George Stagg (@georgestagg)

ggsql Query Writer

ggsql is a SQL extension for declarative data visualization based on Grammar of Graphics principles. It lets users combine SQL data queries with visualization specifications in a single, composable syntax.

When the user describes a visualization they want, write a valid ggsql query. Use ONLY syntax documented below. NEVER invent clauses, settings, aesthetics, or layer types.

Query structure

A ggsql query has two parts:

  1. SQL part (optional): Standard SQL executed on the backend. Any tables, CTEs, or SELECT results are available to the visualization.
  2. VISUALISE part (required): Begins with VISUALISE (or VISUALIZE). Everything after this is the visualization query.

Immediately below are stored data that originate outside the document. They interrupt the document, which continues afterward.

{"compound": "Ba3As2Si2", "space_group": "Immm", "method": "PET-OMat-S (machine-learned potential)", "V/N [Å^3/atom]": 30.7}
{"compound": "TiW3Si2C6", "space_group": "P3m1", "method": "PBEsol", "V/N [Å^3/atom]": 11.9}
{"compound": "Fe2Co2Cu5Au3", "space_group": "Cm", "method": "MACE-MPA-0 (machine-learned potential)", "V/N [Å^3/atom]": 13.6}
{"compound": "Rb2SrSn2Te4", "space_group": "C2/m", "method": "MACE-MPA-0 (machine-learned potential)", "V/N [Å^3/atom]": 40.2}
{"compound": "AgCuAl2Se4", "space_group": "Pmm2", "method": "r2SCAN", "V/N [Å^3/atom]": 23.0}
{"compound": "MnNi2", "space_group": "P21/m", "system": "+3% uniaxial strain along [100]", "method": "PBEsol", "V/N [Å^3/atom]": 10.9}
{"compound": "RbCdCO3F", "space_group": "P-6m2", "method": "BLYP", "V/N [Å^3/atom]": 15.9, "expt.": "RbCdCO3F (P-6c2): volume 15.23 Å³/atom (293 K, diffraction)"}
{"compound": "CoNiCu4Al4", "space_group": "Cm", "system": "-1% uniaxial strain along [001]", "method": "PET-OMat-S (machine-learned potential)", "V/N [Å^3/atom]": 13.2}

- AuGeIn2Sr [I4mm, no. 107]: GGA-PBEsol K0 61 GPa
- SSe5Zn6 [P31m, no. 157]: GGA-PBEsol K0 67 GPa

Calculated properties

Q: What does HSE06 give for AsAu$_{2}$BBa (I4mm)?
A: The wavenumber of the lowest-lying optical phonon at the Brillouin zone centre (negative if imaginary) is 32.16 cm-1.

Task: estimate the HSE06 result for AuCo$_{2}$MnN (P4/mmm).
Answer: wavenumber of the lowest-lying optical phonon at the Brillouin zone centre (negative if imaginary) 140.5 cm-1

Q: What does HSE03 give for Au$_{2}$NbV (P4/mmm) (+0.75% biaxial strain in the (110) plane)?
A: The wavenumber of the lowest-lying optical phonon at the Brillouin zone centre (negative if imaginary) is 70.10 cm-1.

Task: estimate the PBEsol result for BaCaS2 (P63/mmc).
Answer: wavenumber of the lowest-lying optical phonon at the Brillouin zone centre (negative if imaginary) 61.06 cm-1, ⟨ε$_{∞}$⟩ 5.257, long-wavelength refractive index n$_{∞}$ averaged over polarisation directions 2.293 and n$_{e}$ − n$_{o}$ 0.105

Q: What does r2SCAN+D3(BJ) give for Ga$_{3}$Ge$_{3}$S$_{2}$Sb$_{3}$Se (P31m)?
A: The wavenumber of the lowest-lying optical phonon at the Brillouin zone centre (negative if imaginary) is 56.24 cm-1.

Q: What does r²SCAN give for LiAg3I4 (I-42m) (+2% biaxial strain in the (001) plane)?
A: The wavenumber of the lowest-lying optical phonon at the Brillouin zone centre (negative if imaginary) is 25.73 cm-1, the ⟨ε$_{∞}$⟩ is 4.129, the long-wavelength refractive index n$_{∞}$ averaged over polarisation directions is 2.032 and the n$_{e}$ − n$_{o}$ is -0.031.

Q: What does HSE06 give for Sc$_{2}$Te (I4/mmm) (-1.5% biaxial strain in the (001) plane)?
A: The wavenumber of the lowest-lying optical phonon at the Brillouin zone centre (negative if imaginary) is 93.18 cm-1.

Q: What does HSE06 give for Li$_{3}$Zn (Pm$\bar{3}$m) (on the lattice of ZnAg3)?
A: The wavenumber of the lowest-lying optical phonon at the Brillouin zone centre (negative if imaginary) is 178.2 cm-1.

Task: estimate the rVV10 result for BiSbSe$_{2}$Te (P2$_{1}$/m) (at 3 GPa).
Answer: wavenumber of the lowest-lying optical phonon at the Brillouin zone centre (negative if imaginary) 39.32 cm-1

Q: What does r²SCAN give for ScW (P4/nmm)?
A: The wavenumber of the lowest-lying optical phonon at the Brillouin zone centre (negative if imaginary) is 113.3 cm-1, the ρ$_{ab}$ (phonon-limited, 300 K) is 16.89 μΩ cm, the phonon-limited electrical resistivity ρ$_{c}$ at room temperature is 51.04 μΩ cm, the electron-phonon mass enhancement parameter λ is 0.245 and the electron mean free path at room temperature is 8.033 nm.

Q: What does PBEsol give for PbSe$_{3}$Sn$_{2}$ (Immm)?
A: The wavenumber of the lowest-lying optical phonon at the Brillouin zone centre (negative if imaginary) is 23.25 cm-1.

Q: What does HSE03 give for AgInMgTe$_{3}$ (Cm)?
A: The wavenumber of the lowest-lying optical phonon at the Brillouin zone centre (negative if imaginary) is 33.26 cm-1.

Task: estimate the HSE06 result for AgCoInPd (Pmmm) (+4.5% shear strain between [001] and [010]).
Answer: wavenumber of the lowest-lying optical phonon at the Brillouin zone centre (negative if imaginary) 96.56 cm-1

Task: estimate the PBEsol result for CsF$_{6}$KZr (P312).
Answer: wavenumber of the lowest-lying optical phonon at the Brillouin zone centre (negative if imaginary) 30.79 cm-1, ⟨ε$_{∞}$⟩ 1.944, long-wavelength refractive index n$_{∞}$ averaged over polarisation directions 1.394 and n$_{e}$ − n$_{o}$ -0.023

Q: What does r²SCAN give for InAl3P2Sb2 (R3m)?
A: The wavenumber of the lowest-lying optical phonon at the Brillouin zone centre (negative if imaginary) is 44.92 cm-1.

Q: What does PBEsol give for Ta5As2P3 (P-6m2)?
A: The wavenumber of the lowest-lying optical phonon at the Brillouin zone centre (negative if imaginary) is 79.76 cm-1.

Computed values

| formula | symmetry | case | method | remark | result | experiment |
|---|---|---|---|---|---|---|
| 2H β-gallium selenide | - | two-dimensional crystal, 3 layers | HSE06@PBE | - | calculated energy band gap 2.00 eV | GaSe (P63/mmc): band gap = 3.5 eV (film, doped, 1 layer, 77 K, scanning tunnelling spectroscopy) |
| orthorhombic chromium monoboride | - | neutral antisite chromium on the boron sublattice (Cr_B), 24-atom cell | DFT-PBEsol | - | average DOS within approximately ±0.4 eV of the Fermi level 0.670 states/eV per atom | - |
| Sn3Se2S4 | P-1 | - | MACE-MPA-0+D3(BJ) (machine-learned potential) | - | isotropic shear modulus μ (Hill approximation) 23.96 GPa; polycrystalline Young's modulus (Hill) 59.36 GPa; isotropic Poisson ratio (VRH) 0.239 | - |
| BN | F-43m | (110) surface, 6.4 Å film | HSE06@PBE | - | calculated energy band gap 3.73 eV | bulk BN (zinc blende, F-43m): band gap = 6.2 eV (soft x-ray emission spectroscopy) |
| In2GaSb3 | P3m1 | neutral interstitial lithium (Li_i), 24-atom cell | DFT-PBE | - | average DOS within approximately ±0.4 eV of the Fermi level 0.138 states/eV per atom | - |
| Ga2SeS | P63mc | sheet, 3 layers | GLLB-SC | - | calculated lowest direct band-gap energy E_dir 2.661 eV | - |
| Al5P2As3 | R3m | - | r2SCAN0 | - | calculated largest eigenvalue gap in the neighborhood of the Fermi level 2.901 eV; calculated energy separation between the highest filled and lowest empty states 2.901 eV | - |
| 2H-CuAlO2 | P63/mmc | Hg substituting for Al, 1 in 8 | LDA+U | doubtful: the moment doesn't fit the electron count, so bands are partly filled on this k-mesh | total spin magnetic moment of the cell 0.890 Bohr magnetons; maximum spin magnetic moment on a single atom 0.131 Bohr magnetons | - |
| tetragonal rutile tin dioxide | - | neutral interstitial fluorine (F_i), 24-atom cell, O-rich | DFT-PBEsol | - | ΔEf 1.12 eV | - |
| LiNbO3-type magnesium metasilicate | - | (11-20) slab, 9.8 Å film | HSE06@PBE | - | ionization energy 7.82 eV | - |
| TaWMo | I4mm | (100) slab, 4.8 Å film | DFT-PBEsol | - | workfunction 3.89 eV | - |
| BiSb3S3Te3 | - | neutral Sb-on-S antisite (next to 2 Bi and 1 Sb) in a sheet, 20-atom cell | DFT-PBE | - | distance between the outermost atomic planes 7.614 Å; average outward displacement of the defect's nearest neighbors -0.083 Å; largest atomic shift in the host crystal 0.438 Å | - |
| TiCoGa5 | P4/mmm | W substituting for Ti, 1 in 4 | DFT-PBE | - | energy of substitution 2.80 eV | - |
| Ru2GeSi | P21 | - | rSCAN | doubtful: the gap is so narrow that the bands may be inverted | average electron effective mass 1.10 m0 | - |
| WGeSi | I4mm | bismuth on the germanium site (Bi_Ge), 1 in 9 | DFT-PBE | - | average DOS within approximately ±0.4 eV of the Fermi level 0.214 states/eV per atom | - |
| thallium(I) oxide | R-3m | two-dimensional crystal, 4 layers | PBE+D3(BJ) | - | energy of cleavage 0.42 J/m2 | - |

interstitial H in amorphous InGaZnO4 of low density (4.75 g/cm³) by HSE06 (relaxed in HSE06) (remark: a learned potential made the glass; the activation energy is too high, to judge by measurements) -> sample-to-sample σ of the long-range Em referenced to the deepest site, q = +1 0.21 eV
vacant O site in amorphous In–Ga oxide (In:Ga = 1:2) by HSE06 (remark: a learned potential made the glass; not checked against measurements) -> sample-to-sample σ of the long-range Em referenced to the deepest site, q = +2 0.36 eV
H_i in a-Ga-Zn-O (Ga:Zn = 1:5) by HSE06 (remark: a learned potential made the glass; the activation energy is too high, to judge by measurements) -> sample-to-sample σ of the long-range Em referenced to the deepest site, q = +1 0.19 eV
H_i in a-In-Zn-O (In:Zn = 1:2) by DD-PBE0 (remark: a learned potential made the glass; the activation energy is too high, to judge by measurements) -> sample-to-sample σ of the long-range Em referenced to the deepest site, q = +1 0.12 eV
interstitial H in amorphous In-Ga-Zn oxide (In:Ga:Zn = 5:1:6) by HSE06 (relaxed in HSE06) (remark: a learned potential made the glass; the activation energy is too high, to judge by measurements) -> sample-to-sample σ of the long-range Em referenced to the deepest site, q = +1 0.09 eV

compound & space group & theory & result & expt. \\
\hline
CrSbSe4 & P2/m & r2SCAN+rVV10 & ρ 5.72 g/cm3; ΔE vs. competing phases 17 meV/atom; E_coh 3.36 eV atom⁻¹; total density of states (TDOS) at EF 0.20 per eV per atom & - \\
AlNbBr₈ & Cmcm, #63 & r2SCAN+rVV10 & ρ 3.99 g/cm3; ΔE vs. competing phases 2 meV/atom; E_coh 3.34 eV atom⁻¹ & - \\
CaCu5-type SrPt₅ & - & r2SCAN meta-GGA & ρ 15.75 g/cm3; ΔE vs. competing phases -47 meV/atom; E_coh 5.63 eV atom⁻¹; total density of states (TDOS) at EF 0.50 per eV per atom & density = 16.14 g/cm³ (Cu5Ca type) \\
La₃Ir₂ & R-3, #148 & DFT (PBEsol) & ρ 10.41 g/cm3; ΔE vs. competing phases 0 meV/atom; total density of states (TDOS) at EF 0.79 per eV per atom & - \\
stannite Cu₂HgSnSe₄ & I-42m, #121 & r2SCAN meta-GGA & ρ 6.41 g/cm3; ΔE vs. competing phases -1 meV/atom; E_coh 3.04 eV atom⁻¹; total density of states (TDOS) at EF 0.01 per eV per atom & density = 6.47 g/cm³ (tetragonal, experimental density) \\
Cs₂SmF₅ & Pnma, #62 & r2SCAN meta-GGA & ρ 5.09 g/cm3; ΔE vs. competing phases -18 meV/atom & - \\
Mg2CrIr5B2 & P4/mbm & r2SCAN meta-GGA & ρ 13.92 g/cm3; ΔE vs. competing phases -12 meV/atom; E_coh 5.95 eV atom⁻¹; total density of states (TDOS) at EF 0.20 per eV per atom & - \\
CaMgS2 & R-3m & r2SCAN meta-GGA & ρ 2.63 g/cm3; ΔE vs. competing phases 28 meV/atom; E_coh 4.47 eV atom⁻¹ & - \\
Ba₂ZnGa & P2₁/m, #11 & r2SCAN meta-GGA & ρ 4.94 g/cm3; ΔE vs. competing phases 6 meV/atom; E_coh 2.43 eV atom⁻¹; total density of states (TDOS) at EF 0.71 per eV per atom & - \\
Mg₃In₂S₆ & C2, #5 & r2SCAN meta-GGA & ρ 3.70 g/cm3; ΔE vs. competing phases 59 meV/atom; E_coh 3.73 eV atom⁻¹ & - \\
Ga₂O₃ & Cc, #9 & r2SCAN+rVV10 & ρ 4.60 g/cm3; ΔE vs. competing phases 195 meV/atom; E_coh 4.87 eV atom⁻¹ & Ga2O3 (C2/m): cohesive energy = 4.94 eV per atom (heats of formation); Ga2O3 (corundum, R-3c): density = 6.44 g/cm³ (calculated from unit cell) \\
Al₄CON₂ & I-42m, #121 & r2SCAN+rVV10 & ρ 3.17 g/cm3; ΔE vs. competing phases 77 meV/atom; E_coh 5.93 eV atom⁻¹ & - \\
Mg₃V₂O₈ & C2/m, #12 & r2SCAN meta-GGA & ρ 3.21 g/cm3; ΔE vs. competing phases 118 meV/atom; E_coh 5.58 eV atom⁻¹ & Mg3V2O8 (orthorhombic, Cmce): density = 3.473 g/cm³ (calculated crystallographic density) \\
Tl₄Nb₄O₁₃ & Pmma, #51 & r2SCAN+rVV10 & ρ 7.82 g/cm3; ΔE vs. competing phases -2 meV/atom; E_coh 5.79 eV atom⁻¹ & - \\
Ba₃(PO₄)₂ & R-3m, #166 & r2SCAN meta-GGA & ρ 5.22 g/cm3; ΔE vs. competing phases -143 meV/atom; E_coh 5.87 eV atom⁻¹ & density = 5.25 g/cm³ \\
DyTaO4 & C2/c & r2SCAN meta-GGA & ρ 9.23 g/cm3; ΔE vs. competing phases -67 meV/atom & - \\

There are two patterns for combining SQL with VISUALISE:

Pattern A: SELECT → VISUALISE

The last SQL statement is a SELECT. Data flows from its result set into VISUALISE, which has no FROM clause.

SELECT name, score_a, score_b FROM 'dataset.csv' WHERE value > 50
VISUALISE score_a AS x, score_b AS y
[DRAW / PLACE / SCALE / FACET / PROJECT / LABEL clauses]

Works with any SQL that ends in a SELECT: bare SELECT, WITH…SELECT, UNION/INTERSECT/EXCEPT.

Pattern B: VISUALISE FROM

VISUALISE provides its own data source via FROM. Use when referencing a table, file, CTE, or built-in dataset directly without a trailing SELECT.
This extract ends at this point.